See, also, State v. Claire, 41 La. Ann. 191, 6 South. 129.

The court instructed:

“The same condition which will authorize a man to act in defense of himself will authorize him to act in defense of his son. If the father, seeing his son assaulted or menaced with great danger to life, under circumstances such as are cal*131culated. to create in the mind of the father a well-grounded belief that the son is in danger of some great personal injury, then such father, if he actually and in good faith believes the life of such son to be in danger, has a right to use such force as may at the time under all the circumstances reasonably seem necessary to prevent the threatened danger to his son.”

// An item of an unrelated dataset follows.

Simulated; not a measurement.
{"material": "amorphous SiO₂/largely crystalline HfO₂ with an oxide layer of 50% Ca and 50% Ce, at 10.9×10¹⁴ cations/cm²", "family": "thinner and thicker dipole layers between amorphous silica and largely crystalline hafnia", "design": {"dopant": "Ca", "codopant": "Ce", "share": 50, "cations": 12}, "added_cations_1e14_per_cm2": {"Ca": 5.44, "Ce": 5.44}, "method": "Learned potentials made this structure. NEP89 quenched the two films, and PET-MAD relaxed them, and then, with every mass set to 25 u, melted the middle of the stack at 5000 K, held it at 3200 K for 4.5 ps, cooled it to 1400 K in 9 ps and then to 100 K, and relaxed it. r²SCAN at 500 eV (PAW, Γ point, dipole correction) then relaxed it for up to 12 steps, towards 0.12 eV/Å. Atoms tagged 0 stayed where the potentials put them, and those tagged 2 moved as one body. The undoped stacks' and crystalline oxides' values were calculated beforehand in the DFT code, with the same PAW files. A threshold shift is the vacuum step of a blank, which is the same stack with a layer of HfO₂, less this stack's. The blank's layer has as many cations as this one. What HSE06 adds to the blank is taken from a blank with eight. No cell was tested for whether bonds still join the silica to the hafnia.", "check_against_measurements": "At this dose the method failed its check. With La, Al and Y, mean shifts from the blank were 0.37 V off, where predicting no shift gives 0.29, though the three came out in the measured order. From the stack with no layer, which wasn't the check's zero, they were 0.20 V off. The measured values were interpolated or scaled from other doses, and the other elements and quantities are unchecked at this one. No measured shift was compared for Ca. No measured shift was compared for Ce.", "limits": "There is no silicon channel, gate metal or fixed charge, and the layer was put at the interface by hand. The potentials have no explicit long-range electrostatics. PET-MAD's energies favour large dipoles more than r²SCAN's do, so it probably exaggerates differences between layers. The slab's free faces can set its gap. The melt's height is fixed by an assumed volume for each oxide, which the added thickness mostly repeats.", "note": "This is one small glass. Its step scatters from glass to glass by 0.6 to 1.2 V, depending on the layer, so only the mean of many is a prediction. A state's shares are as the DFT code divides it among the atoms, and another division would give other shares.", "zero_of_the_shifts": "The blank only adds HfO₂ to HfO₂, which should shift nothing, yet its vacuum step lies 0.41 ± 0.05 V from that of the stack with no layer, for an unknown cause. So the zero of these shifts is unsure by about that much, and those from the blank were mostly more negative than the measured ones.", "threshold_shift_of_all_cells_V": {"mean": -0.842, "standard_error": 0.06, "cells": 122, "mean_from_the_stack_with_no_layer": -0.416}, "r2SCAN": {"vacuum_step_hafnia_less_silica_eV": -0.586, "slab_gap_eV": 1.768, "highest_filled_state_shares": {"Si": 0.0, "O": 0.91, "Hf": 0.04, "Ce": 0.04, "Ca": 0.0}, "lowest_empty_state_shares": {"Si": 0.0, "O": 0.04, "Hf": 0.0, "Ce": 0.96, "Ca": 0.0}, "threshold_shift_V": -0.868, "largest_force_left_eV_per_angstrom": 0.083, "dopants": {"Ca": {"effective_coordination_number": 5.17, "oxygen_bond_angstrom": 2.365, "share_of_its_oxygens_on_Si": 0.54, "share_of_its_oxygens_on_Hf": 0.15}, "Ce": {"effective_coordination_number": 4.5, "oxygen_bond_angstrom": 2.197, "share_of_its_oxygens_on_Si": 0.35, "share_of_its_oxygens_on_Hf": 0.3}}, "Si_O_Si_bridges": 41, "oxygens_on_one_Si": 14, "O_O_bonds": 0}, "structure_from_the_learned_potentials": {"cell_angstrom": [10.5, 10.5, 30.0], "elements": "Si O O O O Si O Si O O O O O O O O Si O O O O Si Si O Si Si Si Si O O O O O O O O O Si O O O Si Si O O O Si O Si Si Si Si O O Si O O O O O O O Si Si O O Si Si O Si O O O O O O O Hf O O O O O O Hf Hf Hf Hf Hf Hf Hf O O Hf Hf Hf Hf Hf Hf Hf Hf Hf Hf O O O O O Hf O O O Hf O O Hf O O O O O O O O O O O O O Hf O O Hf O O O O O Hf O O O O O O O O Ce Ca O Ce O O O O Ca O O O O Ce Ce O O Ca Ce O Ca O O Ca O Ce Ca", "tags": "000001100110010111111111100010001000000110111110011101001001010011111110221112121112121112222121111112212212211121221112221222122211222211122112111111111111111111111111111111", "positions_angstrom": [[9.438, 1.567, 7.256], [3.667, 6.087, 7.415], [10.252, 8.343, 5.635], [7.912, 2.169, 7.409], [0.241, 3.894, 8.537], [0.4, 8.093, 12.126], [0.467, 8.836, 19.366], [0.986, 3.529, 7.164], [6.335, 0.138, 7.17], [6.93, 1.322, 14.192], [7.777, 9.352, 15.057], [3.45, 8.221, 8.938], [4.907, 9.695, 5.278], [8.571, 1.261, 16.822], [9.073, 8.654, 8.135], [4.259, 3.072, 10.354], [1.207, 5.37, 12.051], [9.077, 2.528, 12.266], [0.169, 5.134, 10.865], [5.636, 8.917, 10.495], [0.567, 1.947, 13.774], [6.189, 7.386, 10.564], [0.43, 3.484, 17.488], [1.612, 6.934, 12.103], [9.853, 4.814, 9.528], [6.342, 1.71, 7.525], [2.511, 9.424, 8.348], [1.383, 8.343, 5.839], [1.12, 9.344, 12.732], [2.467, 2.821, 7.286], [5.47, 8.047, 7.219], [5.261, 2.635, 6.709], [1.781, 2.385, 10.214], [9.355, 0.16, 6.475], [1.267, 4.969, 6.489], [10.402, 2.577, 6.4], [9.43, 6.233, 8.875], [3.481, 10.419, 5.69], [10.253, 1.352, 8.65], [1.846, 10.359, 9.508], [5.436, 6.552, 9.378], [2.72, 5.62, 6.169], [5.552, 9.781, 11.865], [6.635, 2.922, 11.414], [6.056, 1.775, 9.096], [7.01, 9.663, 12.573], [2.898, 3.078, 11.2], [7.583, 8.795, 5.89], [6.082, 9.27, 6.355], [5.549, 2.132, 10.559], [7.658, 10.469, 13.86], [9.166, 7.712, 9.474], [2.229, 6.995, 5.405], [0.146, 0.772, 11.251], [9.071, 9.065, 6.546], [2.196, 9.582, 5.12], [4.722, 10.462, 16.463], [1.453, 8.596, 7.445], [3.56, 4.339, 5.502], [7.783, 7.533, 10.299], [3.37, 10.364, 7.33], [10.272, 8.195, 10.575], [4.518, 7.212, 8.228], [3.714, 2.834, 6.189], [1.246, 2.047, 17.428], [8.558, 3.989, 10.06], [10.079, 1.304, 12.688], [8.07, 3.614, 11.573], [3.049, 2.281, 12.584], [0.826, 1.127, 9.836], [5.116, 0.773, 11.346], [3.457, 1.497, 5.259], [0.166, 9.824, 22.854], [3.67, 2.05, 23.062], [0.666, 4.824, 13.462], [6.945, 8.651, 19.142], [1.024, 9.49, 16.108], [7.169, 0.577, 24.442], [5.401, 3.361, 21.248], [7.165, 9.823, 22.855], [3.616, 0.847, 19.027], [5.434, 5.839, 20.977], [1.947, 3.301, 21.187], [5.417, 6.984, 24.873], [7.117, 4.617, 20.744], [3.668, 0.576, 24.441], [8.529, 1.799, 18.804], [7.033, 10.058, 20.653], [1.796, 7.284, 19.598], [1.917, 8.415, 23.338], [8.918, 3.168, 23.358], [8.916, 4.542, 24.827], [1.919, 1.727, 24.878], [8.993, 7.893, 19.244], [5.418, 8.414, 23.338], [10.327, 10.42, 20.642], [2.003, 2.115, 19.405], [5.28, 2.058, 19.64], [5.463, 7.289, 19.584], [3.66, 4.75, 20.759], [3.577, 9.927, 20.712], [7.167, 5.834, 24.452], [3.667, 5.834, 24.452], [5.373, 8.628, 21.2], [8.917, 6.983, 24.873], [5.416, 9.788, 24.805], [10.333, 6.365, 19.761], [1.915, 4.542, 24.827], [5.418, 3.166, 23.359], [6.666, 0.829, 18.876], [6.213, 6.85, 14.858], [1.824, 0.531, 20.767], [0.167, 5.833, 24.451], [2.221, 8.458, 21.237], [3.665, 4.574, 22.873], [0.168, 0.577, 24.441], [8.479, 0.943, 20.891], [6.651, 3.992, 16.304], [3.737, 8.648, 19.069], [0.166, 4.575, 22.871], [5.417, 4.542, 24.826], [7.168, 4.576, 22.872], [10.454, 1.792, 19.69], [0.168, 2.052, 23.062], [8.92, 9.787, 24.806], [1.916, 6.983, 24.871], [9.101, 10.176, 18.804], [3.668, 7.298, 23.056], [0.166, 7.297, 23.054], [8.918, 8.413, 23.338], [7.615, 6.193, 19.569], [8.96, 3.865, 21.155], [1.919, 3.166, 23.358], [8.918, 1.726, 24.88], [7.167, 7.297, 23.055], [7.169, 2.052, 23.063], [0.685, 4.255, 16.094], [8.836, 5.738, 15.255], [0.304, 4.62, 20.696], [5.42, 1.727, 24.88], [1.918, 9.789, 24.806], [1.929, 5.82, 21.054], [8.833, 8.802, 21.152], [3.663, 9.822, 22.853], [5.711, 6.625, 17.638], [9.228, 0.174, 13.453], [5.286, 0.659, 21.059], [7.662, 5.398, 17.094], [6.148, 8.592, 16.454], [2.579, 4.604, 11.63], [7.741, 6.856, 13.569], [4.388, 9.297, 12.849], [6.974, 3.323, 19.191], [8.069, 4.782, 12.667], [3.922, 7.959, 15.975], [0.547, 6.505, 15.314], [5.933, 6.802, 12.034], [3.786, 3.019, 15.734], [8.91, 7.78, 17.26], [3.646, 6.15, 19.244], [9.56, 9.941, 16.552], [2.308, 3.377, 14.552], [3.747, 3.392, 19.218], [1.141, 4.11, 18.844], [5.853, 1.9, 15.961], [3.007, 9.641, 17.022], [9.802, 7.481, 13.162], [9.301, 3.694, 14.391], [9.333, 3.567, 17.823], [2.905, 5.645, 14.895], [4.178, 7.189, 13.636], [1.866, 6.968, 17.494], [3.652, 5.964, 16.878], [2.71, 0.097, 12.242]]}, "structure_after_r2SCAN": {"cell_angstrom": [10.5, 10.5, 30.0], "elements": "Si O O O O Si O Si O O O O O O O O Si O O O O Si Si O Si Si Si Si O O O O O O O O O Si O O O Si Si O O O Si O Si Si Si Si O O Si O O O O O O O Si Si O O Si Si O Si O O O O O O O Hf O O O O O O Hf Hf Hf Hf Hf Hf Hf O O Hf Hf Hf Hf Hf Hf Hf Hf Hf Hf O O O O O Hf O O O Hf O O Hf O O O O O O O O O O O O O Hf O O Hf O O O O O Hf O O O O O O O O Ce Ca O Ce O O O O Ca O O O O Ce Ce O O Ca Ce O Ca O O Ca O Ce Ca", "tags": "000001100110010111111111100010001000000110111110011101001001010011111110221112121112121112222121111112212212211121221112221222122211222211122112111111111111111111111111111111", "positions_angstrom": [[9.438, 1.567, 7.256], [3.667, 6.087, 7.415], [10.252, 8.343, 5.635], [7.912, 2.169, 7.409], [0.241, 3.894, 8.537], [0.337, 8.106, 12.115], [0.037, 8.773, 19.025], [0.986, 3.529, 7.164], [6.335, 0.138, 7.17], [6.725, 1.297, 14.026], [7.56, 9.331, 14.936], [3.45, 8.221, 8.938], [4.907, 9.695, 5.278], [8.29, 1.163, 16.638], [9.073, 8.654, 8.135], [4.242, 3.118, 10.379], [1.127, 5.348, 12.04], [9.061, 2.554, 12.251], [0.125, 5.143, 10.828], [5.621, 8.914, 10.358], [0.545, 1.811, 13.732], [6.171, 7.388, 10.506], [0.087, 3.444, 17.281], [1.522, 6.917, 12.15], [9.821, 4.802, 9.504], [6.342, 1.71, 7.525], [2.511, 9.424, 8.348], [1.383, 8.343, 5.839], [1.061, 9.356, 12.712], [2.467, 2.821, 7.286], [5.47, 8.047, 7.219], [5.261, 2.635, 6.709], [1.778, 2.349, 10.266], [9.355, 0.16, 6.475], [1.267, 4.969, 6.489], [10.402, 2.577, 6.4], [9.43, 6.233, 8.875], [3.481, 10.419, 5.69], [10.253, 1.352, 8.65], [1.835, 10.354, 9.503], [5.452, 6.514, 9.335], [2.72, 5.62, 6.169], [5.434, 9.748, 11.734], [6.632, 2.819, 11.387], [6.001, 1.769, 9.076], [6.882, 9.635, 12.458], [2.882, 3.102, 11.227], [7.583, 8.795, 5.89], [6.082, 9.27, 6.355], [5.492, 2.118, 10.534], [7.493, 10.455, 13.75], [9.157, 7.708, 9.468], [2.229, 6.995, 5.405], [0.062, 0.747, 11.21], [9.071, 9.065, 6.546], [2.196, 9.582, 5.12], [4.442, 10.474, 16.169], [1.453, 8.596, 7.445], [3.56, 4.339, 5.502], [7.777, 7.521, 10.303], [3.37, 10.364, 7.33], [10.262, 8.207, 10.55], [4.518, 7.212, 8.228], [3.714, 2.834, 6.189], [0.934, 2.03, 17.155], [8.528, 3.957, 10.004], [9.995, 1.269, 12.651], [8.03, 3.591, 11.515], [3.039, 2.342, 12.634], [0.81, 1.115, 9.839], [4.982, 0.753, 11.263], [3.457, 1.497, 5.259], [-0.268, 9.73, 22.596], [3.237, 1.957, 22.804], [0.505, 4.718, 13.371], [6.48, 8.552, 18.88], [0.726, 9.301, 15.94], [6.735, 0.484, 24.185], [4.992, 3.25, 20.981], [6.731, 9.73, 22.598], [3.205, 0.74, 18.766], [5.014, 5.724, 20.751], [1.502, 3.216, 20.942], [4.983, 6.891, 24.616], [6.694, 4.509, 20.484], [3.235, 0.483, 24.183], [8.129, 1.753, 18.576], [6.637, 9.99, 20.386], [1.373, 7.202, 19.333], [1.484, 8.322, 23.08], [8.484, 3.075, 23.1], [8.482, 4.449, 24.57], [1.485, 1.634, 24.62], [8.54, 7.78, 19.056], [4.984, 8.321, 23.08], [9.928, 10.303, 20.402], [1.6, 2.015, 19.173], [4.857, 1.962, 19.377], [5.038, 7.179, 19.383], [3.226, 4.653, 20.526], [3.162, 9.831, 20.467], [6.733, 5.741, 24.195], [3.233, 5.741, 24.194], [4.946, 8.533, 20.953], [8.483, 6.89, 24.616], [4.982, 9.695, 24.547], [9.924, 6.289, 19.492], [1.482, 4.449, 24.569], [4.985, 3.073, 23.101], [6.275, 0.764, 18.626], [6.101, 6.767, 14.831], [1.421, 0.452, 20.536], [-0.267, 5.74, 24.193], [1.755, 8.394, 20.963], [3.232, 4.481, 22.615], [-0.266, 0.484, 24.184], [8.095, 0.866, 20.664], [6.829, 3.848, 15.713], [3.334, 8.553, 18.822], [-0.267, 4.482, 22.614], [4.983, 4.449, 24.569], [6.734, 4.483, 22.614], [10.065, 1.591, 19.329], [-0.266, 1.959, 22.805], [8.486, 9.694, 24.548], [1.482, 6.89, 24.614], [8.574, 10.029, 18.646], [3.234, 7.205, 22.799], [-0.267, 7.204, 22.797], [8.484, 8.32, 23.081], [7.219, 6.116, 19.386], [8.54, 3.743, 20.852], [1.486, 3.073, 23.1], [8.485, 1.633, 24.622], [6.733, 7.204, 22.798], [6.736, 1.959, 22.806], [0.418, 4.27, 15.939], [8.679, 5.783, 15.101], [-0.117, 4.573, 20.476], [4.987, 1.634, 24.623], [1.485, 9.696, 24.549], [1.509, 5.754, 20.816], [8.414, 8.698, 20.917], [3.229, 9.729, 22.596], [5.343, 6.407, 17.456], [9.068, 0.174, 13.372], [4.878, 0.563, 20.791], [7.324, 5.393, 16.791], [5.915, 8.554, 16.367], [2.524, 4.63, 11.608], [7.616, 6.866, 13.472], [4.245, 9.233, 12.666], [6.53, 3.273, 18.863], [7.944, 4.794, 12.56], [3.681, 7.892, 15.82], [0.361, 6.545, 15.134], [5.835, 6.831, 11.968], [3.6, 3.384, 15.85], [8.393, 7.682, 17.063], [3.227, 6.065, 19.037], [9.287, 9.809, 16.498], [2.074, 3.372, 14.519], [3.324, 3.301, 18.992], [0.752, 4.024, 18.664], [5.615, 1.938, 15.746], [2.751, 9.572, 16.768], [9.701, 7.528, 13.122], [8.909, 3.624, 14.423], [8.986, 3.51, 17.573], [2.645, 5.626, 14.682], [4.02, 7.148, 13.53], [1.496, 6.846, 17.255], [3.3, 5.791, 16.712], [2.615, 0.159, 12.233]]}, "run_times": ["melt and quench of 2 cells with the learned potential PET-MAD, 64 runs (174 atoms): 2,897 to 6,172 s each on 4 vCPUs (AMD EPYC, Intel Xeon).", "r²SCAN relaxation, 128 runs (174 atoms): 492 to 6,508 s each on 16 vCPUs (AMD EPYC, Intel Xeon).", "HSE06 single point, 3 runs (174 atoms): 1,021 to 1,399 s each on 16 vCPUs (Intel Xeon)."]}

This instruction should have been qualified by an instruction that, if the son was himself the aggressor, then the right of the father to act in his defense remained in abeyance until the son had in good faith attempted to withdraw from the conflict which he had brought on. This qualification springs from the principle that one who is himself the aggressor may not invoke the law of self-defense until he has in good faith attempted to withdraw from the combat, and one who goes to the defense of another stands in the shoes of him he seeks to defend., 21 Cyc. 827; People v. Travis, 56 Cal. 251; Smurr v. State, 105 Ind. 125, 4 N. E. 445. The instruction was wrong, and being the only instruction upon the right of the father to go to the defense of the son, we do not think it was rendered harmless by other correct instructions upon the question of self-defense.

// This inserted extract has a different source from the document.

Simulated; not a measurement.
{"fragment": "Ru(Me-amd)(CO)", "formula": "RuC5H9N2O", "abbreviations": {"Me-amd": "N,N'-dimethylacetamidinate, C4H9N2"}, "face": "Ru(10-15)", "about": "Part of a network of reactions for the thermal atomic layer deposition of Ru on itself. The slab was cut from the crystal at rev-vdW-DF2's lattice (a = 2.711, c = 4.276 Å), and is 7.2 Å thick, with its lowest 50% of atoms held. It has narrow (0001) terraces, between steps of both close-packed sorts. In rev-vdW-DF2's tests of this slab with Cl, CO and an adatom, a finer k-mesh than the energies' moved an energy of adsorption by up to 0.01 eV (0.6%), a wider cell (where the site was the same) by 0.01 eV (0.6%), and more held layers by 0.13 eV (7.0%), where the percentages are of those energies' mean size.", "method": "Plane-wave PAW DFT. rev-vdW-DF2 made the structures and vibrations, from starts that learned potentials proposed, and r²SCAN+rVV10, optB88-vdW and RPBE are single points on those structures. optB88-vdW is close kin to rev-vdW-DF2, so their agreement shows little, and RPBE has no dispersion, so it binds large fragments too weakly. A star marks what is adsorbed. Each fragment is alone in its cell on a clean face, where a film that grows is crowded and rough. Energies are electronic, with no zero-point energy unless they say so. The slab is Ru80, with its lowest 40 atoms held, in a cell of 1.35 nm² by 25 Å, with a dipole correction. Its k-mesh is 2×2 shifted for structures and 3×3 for energies, which are extrapolated from a Gaussian smearing of 0.2 eV. Each energy had a search for lower electronic states. rev-vdW-DF2's also tested for a magnet, and the other methods have spin only where it found one. Free molecules and solids were relaxed in rev-vdW-DF2 too, in cells and meshes of their own, and each method has one cutoff for them and the slab. Atoms count as bonded within 1.22 times the sum of their covalent radii plus 0.1 Å, and hollows of different stacking aren't told apart.", "search": "The learned potential PET-MAD relaxed 112 starts, which were made by docking it at random sites. It then tried 96 changes to the lowest. Another learned potential relaxed 144 more starts. DFT relaxed 4 of the proposed structures.", "known_errors": ["Against 9 binding energies of H, O and small molecules on Ru, Rh and Ir, derived from measurements, the mean absolute error was 0.33 eV (29% of the mean size) in rev-vdW-DF2, 0.49 (43%) in r²SCAN+rVV10, 0.33 (29%) in optB88-vdW and 0.29 (25%) in RPBE. In rev-vdW-DF2, all of them were too strong. RPBE's error is mostly that of NH₃ and two alkanes, which it binds too weakly or not at all. In rev-vdW-DF2, 7 differences between them of over 0.2 eV (0.61 on average) were 25% off, and 100% had the right sign. So rev-vdW-DF2 missed our pass mark (0.2 eV and 25%, with differences under 50% off and 85% right in sign). Trends between faces are barely tested. No measured case had a halogen, a precursor or a large ligand, or was on Mo or a compound.", "In all 26 whole reactions that were checked against tabulated enthalpies (of metal halides, carbonyls and RuO₄), all four methods put the way from the gaseous precursor to the film too far uphill, by a mean 1.6 to 1.9 eV a molecule (47% to 57% of the mean size). Their spread doesn't show this error, and how it's shared among the steps is unknown.", "A random 75 early fragments were searched again, about three times as hard and from another seed. In rev-vdW-DF2 that found a state over 0.1 eV lower (3% of a mean formation energy) in 6 of them, by at most 0.8 eV. The larger ones among them had had about 50 to 65 starts on PET-MAD, where later ones have 112."], "first_starts_that_became_something_else_on_PET-MAD": {"Ru(Me-amd)* + CO*": 1}, "formation_energy_eV": {"reaction": "Ru(solid) + 5 CH4(g) + 2 NH3(g) + H2O(g) → Ru(Me-amd)(CO)* + 9.5 H2(g)", "rev-vdW-DF2": 3.26, "r²SCAN+rVV10": 3.72, "optB88-vdW": 3.06, "RPBE": 5.76, "range": "2.70 eV, 68% of their mean size (0.66 eV without RPBE)", "signs": "agree"}, "in_rev-vdW-DF2": {"bonded": "Ru to 5 Ru; N to 1 Ru (×2); C to 1 Ru", "bonds_to_the_slab_Å": {"Ru1–Ru(s)": [2.45, 2.51, 2.59, 2.6, 2.65], "N6–Ru(s)": [2.19], "N12–Ru(s)": [2.1], "C17–Ru(s)": [2.07]}, "own_bonds_Å": {"Ru1–N6": 2.17, "C2–N6": 1.48, "N6–C7": 1.39, "C7–C8": 1.5, "C7–N12": 1.31, "N12–C13": 1.46, "Ru1–C17": 2.03, "C17–O18": 1.19}, "bader_charge_e": -0.48, "bader_charges_e": {"Ru1": 0.3, "C2": 0.31, "N6": -1.06, "C7": 0.98, "C8": 0.02, "N12": -1.12, "C13": 0.33, "C17": 0.67, "O18": -1.11}, "work_function_eV": {"clean": 4.87, "with_it": 4.06}, "d_band_centre_of_the_bonded_atoms_when_clean_eV": -1.45, "largest_move_of_a_slab_atom_Å": 0.15, "wavenumbers_cm-1": "36 46 72 87 94 115 135 138 156 194 204 221 235 254 266 318 339 353 383 399 412 515 534 603 796 935 1001 1012 1071 1085 1101 1129 1133 1287 1351 1375 1397 1405 1410 1422 1435 1438 1457 1522 1730 2886 2908 2937 2955 2969 2987 3011 3018 3075", "poses_and_their_eV_above_it_on_the_structures_mesh": [["Ru to 5 Ru; N to 1 Ru (×2); C to 1 Ru", 0.0], ["Ru to 5 Ru; N to 1 Ru (×2); C to 1 Ru", 0.06], ["Ru to 5 Ru; N to 1 Ru (×2); C to 2 Ru; O to 1 Ru", 0.22], ["Ru to 5 Ru; N to 1 Ru (×2); C to 1 Ru (×2)", 0.35]], "structure_Å": "Ru1 0.00 0.00 0.52; C2 1.14 -1.82 2.71; H3 0.55 -1.54 3.59; H4 0.53 -2.47 2.07; H5 2.02 -2.41 3.04; N6 1.53 -0.63 1.93; C7 2.26 0.35 2.57; C8 2.86 0.04 3.91; H9 2.09 -0.02 4.69; H10 3.35 -0.95 3.87; H11 3.61 0.78 4.21; N12 2.42 1.50 1.96; C13 3.13 2.60 2.61; H14 2.90 2.67 3.69; H15 2.83 3.55 2.14; H16 4.22 2.51 2.47; C17 -1.81 -0.26 1.39; O18 -2.30 -0.37 2.47; Ru(s) -0.24 1.49 -1.49; Ru(s) 0.07 -1.36 -1.52; Ru(s) -2.33 -0.18 -0.61; Ru(s) 1.99 1.65 -0.09; Ru(s) 2.28 -1.07 -0.09"}, "run_times": ["a search for a fragment's poses with the learned potential PET-MAD (98 atoms): 1,266 s on 16 vCPUs (AMD EPYC).", "relaxations with a learned potential, and not DFT (98 atoms): 54 s on one shared H100.", "rev-vdW-DF2 relaxation of a slab, 5 runs (80 to 98 atoms): 45 to 1,403 s each on 16 vCPUs (AMD EPYC, Intel Xeon).", "rev-vdW-DF2 single point on a slab, with a search for lower electronic states, 3 runs (80 to 98 atoms): 31 to 427 s each on 16 vCPUs (AMD EPYC).", "r²SCAN+rVV10 single point on a slab, with a search for lower electronic states, 2 runs (80 to 98 atoms): 170 to 461 s each on 16 vCPUs (AMD EPYC, Intel Xeon).", "optB88-vdW single point on a slab, with a search for lower electronic states, 2 runs (80 to 98 atoms): 45 to 140 s each on 16 vCPUs (AMD EPYC, Intel Xeon).", "RPBE single point on a slab, with a search for lower electronic states, 2 runs (80 to 98 atoms): 39 to 193 s each on 16 vCPUs (AMD EPYC, Intel Xeon).", "rev-vdW-DF2 force constants of an adsorbate by finite differences in the DFT code, 3 runs (98 atoms): 1,030 to 1,814 s each on 16 vCPUs (AMD EPYC, Intel Xeon)."]}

The appellant suggests that the verdict is contrary to the evidence. One of the state’s witnesses testified that the young man said to appellant, “I will get on some other night and drag you off and beat you up”; that the appellant answered in substance, “If you want to beat me up, come to the end of the car line,” and the young man replied, “All right, you are on; I will be out there.” This, with the admitted killing and other circumstances not necessary to set forth, made a case for the jury.

The judgment is reversed.

Crow, C. J., Mount, Fullerton, and Parker, JJ., concur.